What’s worse is that my mother is a diabetic and morbidly obese just like me. She’s like a future version of me, constantly reminding me of how I’ll end up if I don’t start losing weight: the constant injections of insulin, the exactly one million pills she has to take, and constantly worrying about getting sores on her feet because they might not heal. It’s not pretty. But like smokers who continue smoking despite the huge warning label on the damn box, I just can’t stop myself.
3. Defeat is Inevitable
Or that’s pretty much how I’ve come to look at it over this past month. You don’t really realize it unless you’re actively looking for it, but we’re surrounded by niggling little reminders about just how fucking hard losing weight is. All those diet commercials? The whole reason they show you those commercials is to say “You can’t possibly do something this hard, you need our program or you’ll certainly fail.” Those commercials for fast food, they concentrate on pointing out how cheap and convenient it is. You’re confronted by the fact that you can either buy a bag of healthy cucumbers for 10 bucks, or a couple apples for five, versus an entire meal for usually less than ten. That’s not even taking into account how easy it is to go through a drive-thru compared to walking all the way to the produce section at the store, picking out fruit, and then getting stuck behind the jackass with two shopping carts full of stuff who decided to pile into the 7 items or less line.

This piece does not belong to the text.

First-principles data

compound & system & method & remark & C_Q (e²qQ/h) of ⁶⁷Zn [MHz] & asymmetry parameter of the nuclear quadrupole interaction \\
\hline
amorphous InGaZnO4 (cooled at 270 K/ps) & Zn atom (neighbours O at 1.92, 1.96 and 1.97 Å; H at 1.78 Å; nearest metal Ga at 2.97 Å; 1.78 Å from the defect) at an O vacancy holding one H (charge +1; as H on metal; the missing O was bonded to 2 In and 2 Zn; nearest metals Zn at 2.0 Å, Zn at 2.0 Å, In at 2.1 Å, Zn at 3.2 Å and Ga at 3.3 Å) & HSE06 on r2SCAN geometries & such values missed their lab check; a learned potential made the glass; includes a lasting rearrangement of the glass & -14.0 & 0.57 \\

I think the worst blow to my commitment was an article written by David Wong, writer of masterpieces such as “John Dies in the End” and editor of my favorite website Cracked.com. It’s an article about how being fat is now considered incurable, by science. Not just some dumbass like Dr. Phil, actual scientists with actual degrees. They say that even if I lost a whole bunch of weight and got down to the ideal 270-280 pounds my body is meant for, it would just come back a few years later down the line. The final nail in the coffin is a picture of the famous Subway guy, back to his huge, hefty self.

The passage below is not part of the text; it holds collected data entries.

Within GGA-PBEsol, CaHfZrN3 [P3m1] is found to have a formation energy of -1.78 eV atom⁻¹.

Within r2SCAN+rVV10, SiTe3Tl2 [P21/c, No. 14] is found to have a formation energy of -0.26 eV atom⁻¹.

Within r²SCAN, PbThTe3 [Fddd] is found to have a calculated bandgap of 2.05 eV.

Ag3PS4 [I-42m, No. 121] was studied in r²SCAN, where its formation energy equals -0.25 eV atom⁻¹.

SSeSi [C2/m, No. 12] was studied in r²SCAN, where its cell volume per atom equals 28.7 Å^3/atom.

KCdBr3 [R-3] was studied in HSE (remark: with a line 79% as strong at 72 cm⁻¹), where its HSE06 main Raman peak position in the region above 50 cm⁻¹ equals 143 cm^-1.

Within HSEsol, Al3As3BeSe [Pmn21, No. 31] is found to have a high-frequency relative permittivity of 7.67, a frequency of the softest optical mode at the Brillouin-zone center of 77 cm^-1 and a maximum phonon frequency ω_max at Γ (with NAC) of 543 cm^-1.

ordered ZnGeAs1.5P0.5 [C2, No. 5] was studied in r²SCAN, where its κ_L along a at 300 K (BTE, r2SCAN) equals 18.63 W/m·K, its κ_lat,b (300 K, BTE, r2SCAN) equals 19.68 W/m·K, its lattice contribution to the c-axis thermal conductivity at 300 K from Boltzmann transport theory at the r2SCAN level equals 18.93 W/m·K, its mean free path above which phonons carry half of the heat at 300 K (Boltzmann transport, r²SCAN) equals 229.6 nm, its mean κ_lat at 300 K with no phonon–isotope scattering (r2SCAN phonon BTE) equals 19.93 W/m·K and its r2SCAN BTE 4ph share of heat-carrying phonon scattering at T = 300 K equals 7.5 %.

I’ve never been one for believing in fate or predetermination of any kind, but Cracked might as well be the gospel as far as I’m concerned and they’re back up by science! That was a blow that affected me more than I knew, consciously I told myself it was a website that specializes in dick jokes and pop culture references, but down deep I sort of resigned myself to defeat.

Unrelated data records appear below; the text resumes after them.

Computed values

With r²SCAN + T-matrix and Boltzmann transport, we obtain for a Sb-on-As substitution (Sb_As) in cubic boron monoarsenide (neutral defects at 1e20 cm⁻³) (remark: this method missed its lab check) a lattice contribution to the thermal conductivity at 200 K of 296 W/(m·K), a lattice contribution to the thermal conductivity at 400 K of 188 W/(m·K) and a lattice contribution to the thermal conductivity at 600 K of 144 W/(m·K).
With r²SCAN + T-matrix and Boltzmann transport, we obtain for a Sb-on-Zn substitution (Sb_Zn) in IGZO (R3m, No. 160) (ordered host, defect charge +1, defect density 1E20/cm³, carrier scattering of phonons omitted, direction-averaged) (remark: this method missed its lab check on dopants that give free carriers; the defect's scattering is probably a little low; the real, disordered material conducts heat much less well) a lattice contribution to the thermal conductivity at 200 K of 17.7 W/(m·K), a lattice contribution to the thermal conductivity at 400 K of 9.84 W/(m·K) and a lattice contribution to the thermal conductivity at 600 K of 7.03 W/(m·K).
Calculations on V_Si in elemental silicon-I (+2 charge state, 1 × 10²⁰ defects per cm³, excluding phonon scattering by free carriers) with HSE06 (partly with r²SCAN force constants) + T-matrix and Boltzmann transport (remark: the same calculation in r2SCAN missed its lab check on dopants that give free carriers; the change in the bonds probably reaches beyond the atoms calculated; from a small supercell, whose images affect the defect strongly; a lower structure may have been missed; this charge state may not be the stable one; rough, as an atom is too loosely held to be harmonic) yield a lattice contribution to the thermal conductivity at 200 K of 62.4 W/(m·K), a lattice contribution to the thermal conductivity at 400 K of 40.9 W/(m·K) and a lattice contribution to the thermal conductivity at 600 K of 31.2 W/(m·K).
With r²SCAN + T-matrix and Boltzmann transport, we obtain for an In-on-Ga substitution (In_Ga) in monoclinic gallia (octahedral Ga site, neutral charge state, defect concentration 1 × 10²⁰ cm⁻³, directionally averaged) (remark: this method missed its lab check) a lattice contribution to the thermal conductivity at 200 K of 27.1 W/(m·K), a lattice contribution to the thermal conductivity at 400 K of 12.5 W/(m·K) and a lattice contribution to the thermal conductivity at 600 K of 8.20 W/(m·K).
Calculations on a Br-on-C substitution (Br_C) in 3C-carborundum (+3 charge state, 1 × 10²⁰ defects per cm³, excluding phonon scattering by free carriers) with r²SCAN + T-matrix and Boltzmann transport (remark: this method missed its lab check on dopants that give free carriers; the defect's scattering is probably a little low; may not be converged in the phonon mesh) yield a lattice contribution to the thermal conductivity at 200 K of 285 W/(m·K), a lattice contribution to the thermal conductivity at 400 K of 162 W/(m·K) and a lattice contribution to the thermal conductivity at 600 K of 117 W/(m·K).
With PBEsol (partly with r²SCAN force constants) + T-matrix and Boltzmann transport, we obtain for a Cl-on-P substitution (Cl_P) in cubic boron monophosphide (+2 charge state, 1 × 10²⁰ defects per cm³, excluding phonon scattering by free carriers) (remark: the same calculation in r2SCAN missed its lab check on dopants that give free carriers; from a small supercell, whose images affect the defect strongly) a lattice contribution to the thermal conductivity at 200 K of 285 W/(m·K), a lattice contribution to the thermal conductivity at 400 K of 134 W/(m·K) and a lattice contribution to the thermal conductivity at 600 K of 94.5 W/(m·K).
With r²SCAN + T-matrix and Boltzmann transport, we obtain for a Mn-on-Mg substitution (Mn_Mg) in rock salt magnesia (defect conc. 1E20/cm³, zero charge, 5 unpaired e⁻) (remark: this method missed its lab check; leaves out scattering by the defect's spin or reorientation) a lattice contribution to the thermal conductivity at 200 K of 69.1 W/(m·K), a lattice contribution to the thermal conductivity at 400 K of 34.0 W/(m·K) and a lattice contribution to the thermal conductivity at 600 K of 21.9 W/(m·K).
With PBEsol (partly with r²SCAN force constants) + T-matrix and Boltzmann transport, we obtain for a Mo-on-Ga substitution (Mo_Ga) in zinc blende gallium(III) phosphide (charge state +1, 2 unpaired electrons, free-carrier scattering neglected, defect concentration 1 × 10²⁰ cm⁻³) (remark: the same calculation in r2SCAN missed its lab check on dopants that give free carriers; the defect's scattering is probably a little low; leaves out scattering by the defect's spin or reorientation; from a small supercell, whose images affect the defect strongly) a lattice contribution to the thermal conductivity at 200 K of 78.3 W/(m·K), a lattice contribution to the thermal conductivity at 400 K of 41.4 W/(m·K) and a lattice contribution to the thermal conductivity at 600 K of 27.9 W/(m·K).
With r²SCAN + T-matrix and Boltzmann transport, we obtain for Al on C's site in C (Fd-3m) (charge +1, 2 unpaired electrons, no free-carrier scattering, 1e20 defects/cm³) (remark: this method missed its lab check on dopants that give free carriers; leaves out scattering by the defect's spin or reorientation; rough, as its spin state depends on the k-points; sensitive to a small gap between the defect's levels) a lattice contribution to the thermal conductivity at 200 K of 1250 W/(m·K), a lattice contribution to the thermal conductivity at 400 K of 498 W/(m·K) and a lattice contribution to the thermal conductivity at 600 K of 408 W/(m·K).
With r²SCAN + T-matrix and Boltzmann transport, we obtain for a Si-on-P substitution (Si_P) in zinc blende indium(III) phosphide (-1 charge state, 1 × 10²⁰ defects per cm³, excluding phonon scattering by free carriers) (remark: this method missed its lab check on dopants that give free carriers; the defect's scattering is probably a little low; the change in the bonds probably reaches beyond the atoms calculated) a lattice contribution to the thermal conductivity at 200 K of 76.3 W/(m·K), a lattice contribution to the thermal conductivity at 400 K of 35.4 W/(m·K) and a lattice contribution to the thermal conductivity at 600 K of 21.2 W/(m·K).
Calculations on a Te-on-As substitution (Te_As) in zinc blende gallium(III) arsenide (F-43m, No. 216) (+1 charge state, 1 × 10²⁰ defects per cm³, excluding phonon scattering by free carriers) with PBEsol (partly with r²SCAN force constants) + T-matrix and Boltzmann transport (remark: the same calculation in r2SCAN missed its lab check on dopants that give free carriers; the defect's scattering is probably a little low) yield a lattice contribution to the thermal conductivity at 200 K of 40.3 W/(m·K), a lattice contribution to the thermal conductivity at 400 K of 20.6 W/(m·K) and a lattice contribution to the thermal conductivity at 600 K of 13.6 W/(m·K).
Calculations on Cu at an interstitial site (Cu_i) in zinc blende aluminium arsenide (F-43m, No. 216) (+1 charge state, 1 × 10²⁰ defects per cm³, excluding phonon scattering by free carriers) with PBEsol (partly with r²SCAN force constants) + T-matrix and Boltzmann transport (remark: the same calculation in r2SCAN missed its lab check on dopants that give free carriers; the defect's scattering is probably a little low) yield a lattice contribution to the thermal conductivity at 200 K of 38.3 W/(m·K), a lattice contribution to the thermal conductivity at 400 K of 22.1 W/(m·K) and a lattice contribution to the thermal conductivity at 600 K of 15.8 W/(m·K).
Calculations on Fe at an interstitial site (Fe_i) in w-aluminium nitride (charge state +1, 3 unpaired electrons, free-carrier scattering neglected, defect concentration 1 × 10²⁰ cm⁻³, directionally averaged) with HSE06 (partly with r²SCAN force constants) + T-matrix and Boltzmann transport (remark: the same calculation in r2SCAN missed its lab check on dopants that give free carriers; the defect's scattering is probably a little low; leaves out scattering by the defect's spin or reorientation) yield a lattice contribution to the thermal conductivity at 200 K of 224 W/(m·K), a lattice contribution to the thermal conductivity at 400 K of 117 W/(m·K) and a lattice contribution to the thermal conductivity at 600 K of 82.4 W/(m·K).
With HSE06 (partly with r²SCAN force constants) + T-matrix and Boltzmann transport, we obtain for a W-on-Ga substitution (W_Ga) in wurtzite gallium(III) nitride (P63mc, No. 186) (defects of charge +3 at 1×10²⁰ cm⁻³, no scattering by free electrons or holes, mean over crystal directions) (remark: the same calculation in r2SCAN missed its lab check on dopants that give free carriers; the defect's scattering is probably a little low; from a small supercell, whose images affect the defect strongly) a lattice contribution to the thermal conductivity at 200 K of 130 W/(m·K), a lattice contribution to the thermal conductivity at 400 K of 71.0 W/(m·K) and a lattice contribution to the thermal conductivity at 600 K of 51.8 W/(m·K).
Calculations on Si at an interstitial site (Si_i) in alpha-aluminium oxide (defects of charge +4 at 1×10²⁰ cm⁻³, no scattering by free electrons or holes, mean over crystal directions) with r²SCAN + T-matrix and Boltzmann transport (remark: this method missed its lab check on dopants that give free carriers; the defect's scattering is probably a little low) yield a lattice contribution to the thermal conductivity at 200 K of 46.3 W/(m·K), a lattice contribution to the thermal conductivity at 400 K of 21.0 W/(m·K) and a lattice contribution to the thermal conductivity at 600 K of 14.5 W/(m·K).
With HSE06 (partly with r²SCAN force constants) + T-matrix and Boltzmann transport, we obtain for P on Si's site in zinc-blende GeSi (F-43m) (ordered model, charge +1, no free-carrier scattering, 1e20 defects/cm³) (remark: the same calculation in r2SCAN missed its lab check on dopants that give free carriers; the real, disordered material conducts heat much less well) a lattice contribution to the thermal conductivity at 200 K of 181 W/(m·K), a lattice contribution to the thermal conductivity at 400 K of 91.3 W/(m·K) and a lattice contribution to the thermal conductivity at 600 K of 60.5 W/(m·K).
With HSE06 (partly with r²SCAN force constants) + T-matrix and Boltzmann transport, we obtain for Mo on B's site in BN (F-43m) (charge +1, 2 unpaired electrons, no free-carrier scattering, 1e20 defects/cm³) (remark: the same calculation in r2SCAN missed its lab check on dopants that give free carriers; the defect's scattering is probably a little low; leaves out scattering by the defect's spin or reorientation; from a small supercell, whose images affect the defect strongly) a lattice contribution to the thermal conductivity at 200 K of 406 W/(m·K), a lattice contribution to the thermal conductivity at 400 K of 314 W/(m·K) and a lattice contribution to the thermal conductivity at 600 K of 274 W/(m·K).
Calculations on a Sn-on-Ga substitution (Sn_Ga) in zinc blende gallium(III) antimonide (+1 charge state, 1 × 10²⁰ defects per cm³, excluding phonon scattering by free carriers) with r²SCAN + T-matrix and Boltzmann transport (remark: this method missed its lab check on dopants that give free carriers; the defect's scattering is probably a little low) yield a lattice contribution to the thermal conductivity at 200 K of 42.8 W/(m·K), a lattice contribution to the thermal conductivity at 400 K of 21.5 W/(m·K) and a lattice contribution to the thermal conductivity at 600 K of 13.8 W/(m·K).
Calculations on a C-on-Si substitution (C_Si) in β-trisilicon tetranitride (1E20 defects/cm3 of charge -2, C relaxes away from the ideal site, no phonon scattering by carriers, direction-averaged) with r²SCAN + T-matrix and Boltzmann transport (remark: this method missed its lab check on dopants that give free carriers; the defect's scattering is probably a little low; this method makes the pure crystal's conductivity far too high) yield a lattice contribution to the thermal conductivity at 200 K of 174 W/(m·K), a lattice contribution to the thermal conductivity at 400 K of 85.8 W/(m·K) and a lattice contribution to the thermal conductivity at 600 K of 58.5 W/(m·K).
Calculations on H on Ge's site in diamond-cubic Ge (Fd-3m) (charge -3, H relaxed off the site, like an interstitial beside a vacancy, no free-carrier scattering, 1e20 defects/cm³) with r²SCAN + T-matrix and Boltzmann transport (remark: this method missed its lab check on dopants that give free carriers; rough, as its electronic state depends on the k-points; rough, as an atom is too loosely held to be harmonic; sensitive to a small gap between the defect's levels) yield a lattice contribution to the thermal conductivity at 200 K of 26.6 W/(m·K), a lattice contribution to the thermal conductivity at 400 K of 17.7 W/(m·K) and a lattice contribution to the thermal conductivity at 600 K of 13.6 W/(m·K).
With PBEsol (partly with r²SCAN force constants) + T-matrix and Boltzmann transport, we obtain for B on In's site in bixbyite In2O3 (Ia-3) (C2-symmetric In site, neutral, B relaxed off the site, like an interstitial beside a vacancy, 1e20 defects/cm³) (remark: the same calculation in r2SCAN missed its lab check) a lattice contribution to the thermal conductivity at 200 K of 12.5 W/(m·K), a lattice contribution to the thermal conductivity at 400 K of 6.87 W/(m·K) and a lattice contribution to the thermal conductivity at 600 K of 4.99 W/(m·K).
With PBEsol (partly with r²SCAN force constants) + T-matrix and Boltzmann transport, we obtain for Fe at an interstitial site (Fe_i) in monoclinic hafnium dioxide (P21/c, No. 14) (charge state +3, 3 unpaired electrons, free-carrier scattering neglected, defect concentration 1 × 10²⁰ cm⁻³, directionally averaged) (remark: the same calculation in r2SCAN missed its lab check on dopants that give free carriers; the defect's scattering is probably a little low; leaves out scattering by the defect's spin or reorientation; the host's anharmonic force constants fit less well than usual) a lattice contribution to the thermal conductivity at 200 K of 14.9 W/(m·K), a lattice contribution to the thermal conductivity at 400 K of 7.95 W/(m·K) and a lattice contribution to the thermal conductivity at 600 K of 5.63 W/(m·K).
Calculations on H on O's site in wurtzite BeO (P63mc) (charge -1, H relaxed off the site, like an interstitial beside a vacancy, no free-carrier scattering, 1e20 defects/cm³, averaged over directions) with PBEsol (partly with r²SCAN force constants) + T-matrix and Boltzmann transport (remark: the same calculation in r2SCAN missed its lab check on dopants that give free carriers; the defect's scattering is probably a little low) yield a lattice contribution to the thermal conductivity at 200 K of 253 W/(m·K), a lattice contribution to the thermal conductivity at 400 K of 134 W/(m·K) and a lattice contribution to the thermal conductivity at 600 K of 95.8 W/(m·K).
Calculations on a H-on-P substitution (H_P) in zinc blende aluminium phosphide (zero net charge, vacancy-interstitial-type complex with hydrogen off-center, concentration 1x10^20 cm^-3) with PBEsol (partly with r²SCAN force constants) + T-matrix and Boltzmann transport (remark: the same calculation in r2SCAN missed its lab check) yield a lattice contribution to the thermal conductivity at 200 K of 43.1 W/(m·K), a lattice contribution to the thermal conductivity at 400 K of 25.5 W/(m·K) and a lattice contribution to the thermal conductivity at 600 K of 18.7 W/(m·K).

All the stress of the past month also made it so much easier to make excuses not to eat healthy and exercise. All those things I wrote up there? Excuses. Every. Single. One. There’s truth in them, but at the same time they weren’t insurmountable obstacles.
Well no more. I’m going to start right back up again. I don’t care how many times I fall off this dieting wagon, I’m getting right back on again, because I’m sick of being fat. I’m going to show my big flabby body why I’m the brains of the operation and start working out again, eating healthy, and keeping to a normal sleep cycle. I will perform the impossible, even if it kills me.